## Exercise aim
Please answer these questions from the risk profile plot documentation below.
1. What value does prev.adj have under "Usage"?
2. How is the score argument described?
3. What are the full options for the methods argument?
--- Source extract Enclosed Below ---
Risk profile plot
riskProfile.Rd
Predictiveness curve, PPV, NPV and 1-NPV risk estimates
Usage
riskProfile(
outcome,
score,
methods = "asis",
prev.adj = NULL,
show.prev = TRUE,
show.nonparam.pv = TRUE,
show.best.pv = TRUE,
include = c("PC", "PPV", "1-NPV"),
plot.raw = FALSE,
rev.order = FALSE
)
Arguments
- outcome
Vector of binary outcome for each observation.
- score
Numeric vector of continuous predicted risk score.
- methods
Character vector of method names (case-insensitive) for plotting curves or a named list where elements are method function and its arguments. Default is set to
"asis"
.Full options are:
c("asis", "binned", "pava", "mspline", "gam", "cgam")
--- End of Enclosed Source extract ---
--- Dataset Enclosed Below ---
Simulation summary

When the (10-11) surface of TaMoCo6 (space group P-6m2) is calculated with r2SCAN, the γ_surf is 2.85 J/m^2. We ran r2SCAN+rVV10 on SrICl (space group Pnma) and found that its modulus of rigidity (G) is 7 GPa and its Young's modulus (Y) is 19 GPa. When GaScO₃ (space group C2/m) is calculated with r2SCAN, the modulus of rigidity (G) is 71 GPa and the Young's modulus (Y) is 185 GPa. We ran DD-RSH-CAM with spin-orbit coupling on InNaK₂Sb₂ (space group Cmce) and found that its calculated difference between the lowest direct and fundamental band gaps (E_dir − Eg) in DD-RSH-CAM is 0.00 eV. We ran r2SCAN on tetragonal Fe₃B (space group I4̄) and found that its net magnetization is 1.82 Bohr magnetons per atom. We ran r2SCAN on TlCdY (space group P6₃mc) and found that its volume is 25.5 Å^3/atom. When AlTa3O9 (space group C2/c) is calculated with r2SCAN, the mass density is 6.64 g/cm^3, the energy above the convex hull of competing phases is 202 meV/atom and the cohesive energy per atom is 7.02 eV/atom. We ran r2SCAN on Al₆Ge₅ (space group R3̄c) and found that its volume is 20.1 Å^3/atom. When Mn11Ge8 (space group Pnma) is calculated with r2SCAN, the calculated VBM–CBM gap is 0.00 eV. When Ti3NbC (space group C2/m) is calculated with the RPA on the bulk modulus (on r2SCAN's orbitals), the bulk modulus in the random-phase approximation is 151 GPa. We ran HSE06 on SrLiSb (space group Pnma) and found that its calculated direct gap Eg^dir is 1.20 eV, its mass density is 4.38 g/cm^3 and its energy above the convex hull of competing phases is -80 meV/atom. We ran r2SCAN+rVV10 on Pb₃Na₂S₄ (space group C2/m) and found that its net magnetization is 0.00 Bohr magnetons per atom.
--- End of Enclosed Dataset ---
--- Dataset Enclosed Below ---
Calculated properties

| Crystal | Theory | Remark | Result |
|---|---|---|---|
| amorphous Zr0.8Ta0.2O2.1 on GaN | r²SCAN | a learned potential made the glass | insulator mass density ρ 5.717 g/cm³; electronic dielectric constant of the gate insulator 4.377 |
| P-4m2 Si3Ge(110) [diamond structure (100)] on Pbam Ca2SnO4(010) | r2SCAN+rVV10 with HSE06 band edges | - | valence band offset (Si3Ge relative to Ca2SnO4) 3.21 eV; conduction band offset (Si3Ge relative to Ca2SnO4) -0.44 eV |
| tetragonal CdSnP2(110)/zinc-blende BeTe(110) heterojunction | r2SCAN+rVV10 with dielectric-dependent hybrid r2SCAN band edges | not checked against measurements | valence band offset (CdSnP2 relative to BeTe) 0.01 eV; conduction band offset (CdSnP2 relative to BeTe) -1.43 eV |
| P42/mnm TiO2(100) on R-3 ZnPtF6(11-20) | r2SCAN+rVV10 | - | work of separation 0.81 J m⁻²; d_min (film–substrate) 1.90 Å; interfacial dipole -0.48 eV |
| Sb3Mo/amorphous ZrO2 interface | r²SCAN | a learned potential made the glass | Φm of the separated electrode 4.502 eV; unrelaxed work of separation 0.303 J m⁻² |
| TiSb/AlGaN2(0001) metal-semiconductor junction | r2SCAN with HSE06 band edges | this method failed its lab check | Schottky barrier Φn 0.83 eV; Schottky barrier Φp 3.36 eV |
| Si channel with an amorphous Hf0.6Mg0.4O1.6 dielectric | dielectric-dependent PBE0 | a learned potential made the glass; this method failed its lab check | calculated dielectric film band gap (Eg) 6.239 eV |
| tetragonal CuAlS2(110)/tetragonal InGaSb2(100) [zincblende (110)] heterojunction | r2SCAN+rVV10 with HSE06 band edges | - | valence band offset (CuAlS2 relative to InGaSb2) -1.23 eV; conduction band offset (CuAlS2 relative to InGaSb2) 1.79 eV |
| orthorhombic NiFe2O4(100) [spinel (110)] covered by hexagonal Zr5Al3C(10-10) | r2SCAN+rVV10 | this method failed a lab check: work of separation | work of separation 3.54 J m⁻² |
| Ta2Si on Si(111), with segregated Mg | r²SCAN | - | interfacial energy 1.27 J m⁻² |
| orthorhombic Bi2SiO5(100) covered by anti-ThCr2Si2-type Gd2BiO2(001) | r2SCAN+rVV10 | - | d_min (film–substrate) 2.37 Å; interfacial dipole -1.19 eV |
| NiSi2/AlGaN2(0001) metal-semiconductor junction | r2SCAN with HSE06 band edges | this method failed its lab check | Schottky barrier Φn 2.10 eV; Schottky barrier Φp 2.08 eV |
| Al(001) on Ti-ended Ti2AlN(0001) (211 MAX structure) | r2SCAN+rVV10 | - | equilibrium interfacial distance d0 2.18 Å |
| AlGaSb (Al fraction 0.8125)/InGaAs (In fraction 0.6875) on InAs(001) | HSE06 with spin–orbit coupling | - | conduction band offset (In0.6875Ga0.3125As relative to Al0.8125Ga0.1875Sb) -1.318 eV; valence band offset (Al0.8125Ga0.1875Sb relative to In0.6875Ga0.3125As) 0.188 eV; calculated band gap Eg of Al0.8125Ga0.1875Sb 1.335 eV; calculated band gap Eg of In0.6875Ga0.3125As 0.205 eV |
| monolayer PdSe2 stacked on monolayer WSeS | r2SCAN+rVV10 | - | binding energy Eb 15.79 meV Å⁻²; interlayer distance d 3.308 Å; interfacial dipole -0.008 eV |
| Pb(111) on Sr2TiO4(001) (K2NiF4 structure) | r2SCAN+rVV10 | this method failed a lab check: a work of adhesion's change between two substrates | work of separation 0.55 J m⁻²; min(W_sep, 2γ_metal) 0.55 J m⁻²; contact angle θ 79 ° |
--- End of Enclosed Dataset ---
## Answer below
1. NULL.
2. A numeric vector of continuous predicted risk score.
3. "asis", "binned", "pava", "mspline", "gam" and "cgam".